Jon SooHoo/Los Angeles Dodgers

Jon SooHoo/Los Angeles Dodgers

By Jon Weisman

Instead of a single Winter Development Program for minor leaguers this month, as they have had in recent years, the Dodgers will run three different smaller camps over the next three weeks.

“There’s room for us to do it a little more creatively this time and optimize for togetherness and development of our players, and also our staff members,” Dodger director of player development Gabe Kapler said.

The slate will begin with a retreat for Dodger player development staff Monday in Los Angeles. Then, running from January 21-24 at Camelback Ranch, will be a camp specifically for catchers.

“It’s going to be a robust, thorough (approach) to catching from a number of different angles, including pitch sequencing and keeping balls in the strike zone,” Kapler said.

The catchers camp has been spearheaded by Jeremy Zoll, the Dodgers’ new senior manager of player development.

“He has done a spectacular job of building this camp out,” Kapler said of the 25-year-old Zoll, most recently advanced scouting coordinator for the Angels.

Zoll said that one of the ideas behind the camp is to get catchers at all levels of the organization the instruction they need ahead of Spring Training, when countless pitchers need someone to throw to and time is precious.

“Catchers have a lot of responsibilities, whether it’s defensively, game-calling, managing different personalities … before you even start to think about the offensive component,” Zoll said.

“As we kind of thought about it, catchers have a lot thrown on their plate at the start of Spring Training.
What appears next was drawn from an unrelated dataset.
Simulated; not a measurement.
{"reaction": "ReO3(OMe) → ReO3 + OMe", "what": "Loss of OMe from methoxotrioxorhenium as a radical, in the gas", "ligands": {"OMe": "methoxo"}, "about": "Each species is calculated as one uncharged molecule in vacuum, in its lowest form found, whatever its form in a real solid, liquid or vapour. Molecules are chosen to fill series, and some have never been made.", "series": ["Loss of X from ReO3X as a radical, in the gas"], "method": {"program": "The DFT code, in Gaussian basis sets, with all electrons and scalar relativity (X2C).", "structures": "Shapes, conformers and spins were searched with the learned potential OrbMol-v2. The lowest few of each spin were then relaxed in PBE0-D3(BJ), which also gave the harmonic vibrations. That used x2c-TZVPPall on C and H, and the energies' basis on other atoms.", "energies": "Single points on those structures, each with a search for lower electronic states, in x2c-TZVPPall (quadruple zeta from K on) with added diffuse functions, and with no counterpoise correction. Open shells are unrestricted, and so is a singlet where that lowers it. Each species has the spin that is lowest in ωB97M-V, which is the main method. ωB97M(2) is a double hybrid. Its second-order term can fail badly for a partly filled d shell, above all in the first row.", "CCSD(T)": "On restricted Hartree–Fock orbitals, in x2c-TZVPPall, plus MP2's change on going to x2c-QZVPPall with added diffuse functions. Hf to Hg instead have cc-pwCVTZ-PP and cc-pwCVQZ-PP, with core potentials. The valence is correlated, with any shells just under it, and the rest is frozen. It isn't extrapolated to a complete basis.", "thermal_terms": "An ideal gas at 1 bar, of rigid rotors with PBE0-D3(BJ)'s unscaled harmonic vibrations. The entropy of modes under about 100 cm⁻¹ is damped by Grimme's formula. Only one conformer counts, so entropies and free energies of floppy molecules are rough. All the methods share these terms, and the spin–orbit shift.", "charges_and_bond_orders": "Intrinsic charges and spin populations come from the DFT code's own form of intrinsic atomic orbitals, and bond orders are Wiberg–Mayer indices in similar orbitals.", "spin_orbit_coupling": "Its shift is that of self-consistent two-component PBE0, in a triple-zeta basis with spin–orbit core potentials on heavy atoms. A light degenerate radical has its first-order lowering instead, and a free F, Cl or Br atom has its hydride's shift plus that lowering (an atom's from the DFT code's built-in PBE atom)."}, "check_against_measurements": "This reaction counts as unchecked, as the check had too few cases like it. On 30 measured transition metals' bond enthalpies (nearly all to F, Cl or methyl, and none of them to Zr or Hf), ωB97M-V is off by a mean of 18 kJ/mol (4.8%), and passes the marks that were set beforehand.", "check_of_the_search": "Of 139 random reactions that were searched again, with 2.5 times the effort and other random starts, 0 of 263 species and 2 of 32 saddles came out over 4 kJ/mol lower. The largest fall in a barrier was 41 kJ/mol (13%). The reaction enthalpies moved by a mean of 0.1 kJ/mol (0.04%). That leaves out 1 whose repeat hadn't ended.", "products_less_reactants": {"enthalpy_at_298_K_kJ_per_mol": {"ωB97M-V": 385.1, "PBE0-D3(BJ)": 388.5, "r²SCAN-D4": 399.3, "ωB97M(2)": 403.6, "CCSD(T)": 400.8}, "agreement": "The 5 values agree on its sign. They span 19 kJ/mol, or 5% of ωB97M-V's.", "its_parts_kJ_per_mol": {"ωB97M-V electronic energy": 402.6, "spin–orbit shift": -2.9, "PBE0-D3(BJ) zero-point energy": -17.5, "heating to 298 K": 2.8}, "PBE0-D3(BJ)_entropy_at_298_K_J_per_mol_K": 167, "ωB97M-V_Gibbs_energy_at_1_bar_kJ_per_mol": {"298 K": 335, "500 K": 300, "700 K": 265}, "D3(BJ)_dispersion's_part_of_PBE0's_value_kJ_per_mol": 8.1}, "the_broken_bond_in_PBE0-D3(BJ)": {"ligand": "OMe", "distances_Å": {"Re–O": 1.838}, "bond_order": 0.84, "relaxed_force_constant_N_per_m": 482, "ligand's_intrinsic_charge_e": -0.29, "ligand's_Bader_charge_e": -0.44, "electronic_energy_to_part_the_unrelaxed_fragments_kJ_per_mol": 425, "their_relaxation_afterwards_kJ_per_mol": {"the rest": -12, "the ligand": -8}}, "ceilings_on_the_rate": {"method": "A rough ceiling, as no path was searched: the equilibrium constant, times the rate at which the two products would rejoin if every collision of hard spheres 5 Å across did so, and at most kT/h. A barrier to rejoining, a change of spin or the need to line up makes the real rate lower, perhaps by powers of ten. It's the forward rate alone, in the high-pressure limit, so a small molecule at a reactor's pressure can be far slower, and a surface far faster. The rates aren't checked against measurements, and an error of 10 kJ/mol changes one 8-fold at 300 °C. The methods share their entropies, whose error can be tenfold too, and isn't in the spread.", "200 °C": {"log10_of_the_rate_per_s": {"ωB97M-V": -23.8, "PBE0-D3(BJ)": -24.2, "r²SCAN-D4": -25.4, "ωB97M(2)": -25.8, "CCSD(T)": -25.5}, "spread_across_methods_in_powers_of_ten": 2.0, "in_ωB97M-V": {"set_by": "the products' parting", "ΔH_kJ_per_mol": 384, "log10_of_the_prefactor_of_exp(−ΔH/RT)_per_s": 18.6}}, "300 °C": {"log10_of_the_rate_per_s": {"ωB97M-V": -16.4, "PBE0-D3(BJ)": -16.7, "r²SCAN-D4": -17.7, "ωB97M(2)": -18.1, "CCSD(T)": -17.8}, "spread_across_methods_in_powers_of_ten": 1.7, "in_ωB97M-V": {"set_by": "the products' parting", "ΔH_kJ_per_mol": 383, "log10_of_the_prefactor_of_exp(−ΔH/RT)_per_s": 18.5}}, "400 °C": {"log10_of_the_rate_per_s": {"ωB97M-V": -11.2, "PBE0-D3(BJ)": -11.4, "r²SCAN-D4": -12.3, "ωB97M(2)": -12.6, "CCSD(T)": -12.4}, "spread_across_methods_in_powers_of_ten": 1.4, "in_ωB97M-V": {"set_by": "the products' parting", "ΔH_kJ_per_mol": 382, "log10_of_the_prefactor_of_exp(−ΔH/RT)_per_s": 18.5}}}, "species": [{"species": "ReO3(OMe)", "name": "methoxotrioxorhenium", "formula": "CH3O4Re", "spin": "singlet", "starts_relaxed": {"by the learned potential": 16, "by DFT, until clearly higher": 1}, "in_PBE0-D3(BJ)": {"bonds_to_the_centre": [{"ligand": "O", "count": 3, "distances_Å": {"Re–O": 1.692}, "bond_order": 1.58, "relaxed_force_constant_N_per_m": 917, "ligand's_intrinsic_charge_e": -0.61}, {"ligand": "OMe", "count": 1, "distances_Å": {"Re–O": 1.838}, "bond_order": 0.84, "relaxed_force_constant_N_per_m": 482, "ligand's_intrinsic_charge_e": -0.29}], "angles_degrees": {"O–Re–O": [108, 109, 111]}, "centre's_charge_e": {"intrinsic": 2.1, "Bader": 2.94}, "dipole_moment_D": 4.14, "highest_filled_level_eV": -9.52, "orbital_gap_eV": 6.84, "zero_point_energy_kJ_per_mol": 136.7, "entropy_at_298_K_J_per_mol_K": 365, "strongest_harmonic_infrared_bands_[cm⁻¹,km/mol]": [[641, 69], [1023, 355], [1061, 171], [1107, 168], [3047, 30]], "atoms_Å": "Re 0.000 0.000 0.000; O 1.199 -0.181 -1.180; O -0.214 1.649 0.311; O 0.429 -0.821 1.414; C -2.320 -0.336 -1.771; O -1.578 -0.712 -0.617; H -2.636 0.705 -1.692; H -3.195 -0.984 -1.815; H -1.715 -0.473 -2.669"}}, {"species": "ReO3", "name": "rhenium trioxide", "formula": "O3Re", "spin": "doublet", "⟨S²⟩_in_ωB97M-V": 0.754, "starts_relaxed": {"by the learned potential": 16, "by DFT, until clearly higher": 5}, "in_PBE0-D3(BJ)": {"bonds_to_the_centre": [{"ligand": "O", "count": 3, "distances_Å": {"Re–O": 1.691}, "bond_order": 1.67, "relaxed_force_constant_N_per_m": 907, "ligand's_intrinsic_charge_e": -0.6}], "angles_degrees": {"O–Re–O": [115]}, "centre's_charge_e": {"intrinsic": 1.79, "Bader": 2.48}, "centre's_intrinsic_spin_population": 0.97, "dipole_moment_D": 1.92, "highest_filled_level_eV": -8.9, "orbital_gap_eV": 3.92, "zero_point_energy_kJ_per_mol": 23.7, "entropy_at_298_K_J_per_mol_K": 299, "strongest_harmonic_infrared_bands_[cm⁻¹,km/mol]": [[189, 18], [332, 2], [1021, 354], [1072, 7]], "atoms_Å": "Re 0.000 0.000 0.000; O 0.429 0.712 -1.473; O 1.288 -0.631 0.896; O -1.385 -0.969 -0.046"}}, {"species": "OMe", "name": "methoxyl radical", "formula": "CH3O", "smiles": "C[O]", "spin": "doublet", "⟨S²⟩_in_ωB97M-V": 0.754}], "run_times": ["search over shapes, conformers and spins, with the learned potential OrbMol-v2, 3 runs (4 to 9 atoms): 16 to 26 s each on 4 vCPUs (AMD EPYC).", "PBE0-D3(BJ) relaxations and vibrations, in the DFT code, 3 runs (4 to 9 atoms): 26 to 444 s each on 4 vCPUs (AMD EPYC).", "single points in four functionals, with PBE0's charges and bond orders, in the DFT code, 3 runs (4 to 9 atoms): 17 to 115 s each on 4 vCPUs (AMD EPYC).", "PBE0 single points without and with spin–orbit coupling, in the DFT code, 3 runs (4 to 9 atoms): 7 to 15 s each on 4 vCPUs (AMD EPYC).", "CCSD(T) in a triple-zeta basis, and MP2 in a quadruple-zeta one, in the DFT code (9 atoms): 112 s on 16 vCPUs (Intel Xeon).", "CCSD(T) in a triple-zeta basis, and MP2 in a quadruple-zeta one, in the DFT code (4 atoms): 109 s on 8 vCPUs (AMD EPYC).", "CCSD(T) in a triple-zeta basis, and MP2 in a quadruple-zeta one, in the DFT code (5 atoms): 16 s on 4 vCPUs (AMD EPYC).", "PBE0-D3(BJ) single points of the two unrelaxed fragments, in the DFT code (4 atoms): 9 s on 4 vCPUs (AMD EPYC)."]}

There’s not a lot of time to have dedicated work sessions just for them, so we felt if we designed a three-day minicamp to kind of jump-start things we want to implement throughout the organization … it would be beneficial.”

Zoll said there would be a mix of educational and on-field sessions, led by (among others) catching coordinator Travis Barbary, assistant catching coordinator Ryan Sienko, field coordinator Clayton McCullough and more. There is catching expertise up and down the organization, including two new former big-league backstops in new bench coach Bob Geren and bullpen coach Josh Bard.

On the heels of the catchers camp will be a leadership council camp in Los Angeles from January 25-27, featuring “selected players and staff members in the organization who we feel have the capability to reach other players with positive messages, and to continue to work toward flexibility, communication and trust throughout our player development,” according to Kapler.

Kapler added that the leadership council camp will revolve around interactive conversation between players and staff members.

“We’re going to be presenting less and involving them more,” Kapler said.

The changes from last year’s program — which itself was well-received — represent the ongoing reevaluation of baseball operations internally to make sure the best possible methods are being used.

“Philosophically, we view doing things because they make sense and not because they were done that way the year prior,” Kapler said. “There’s a real chance we do it differently next year. We don’t feel locked into any particular (approach).”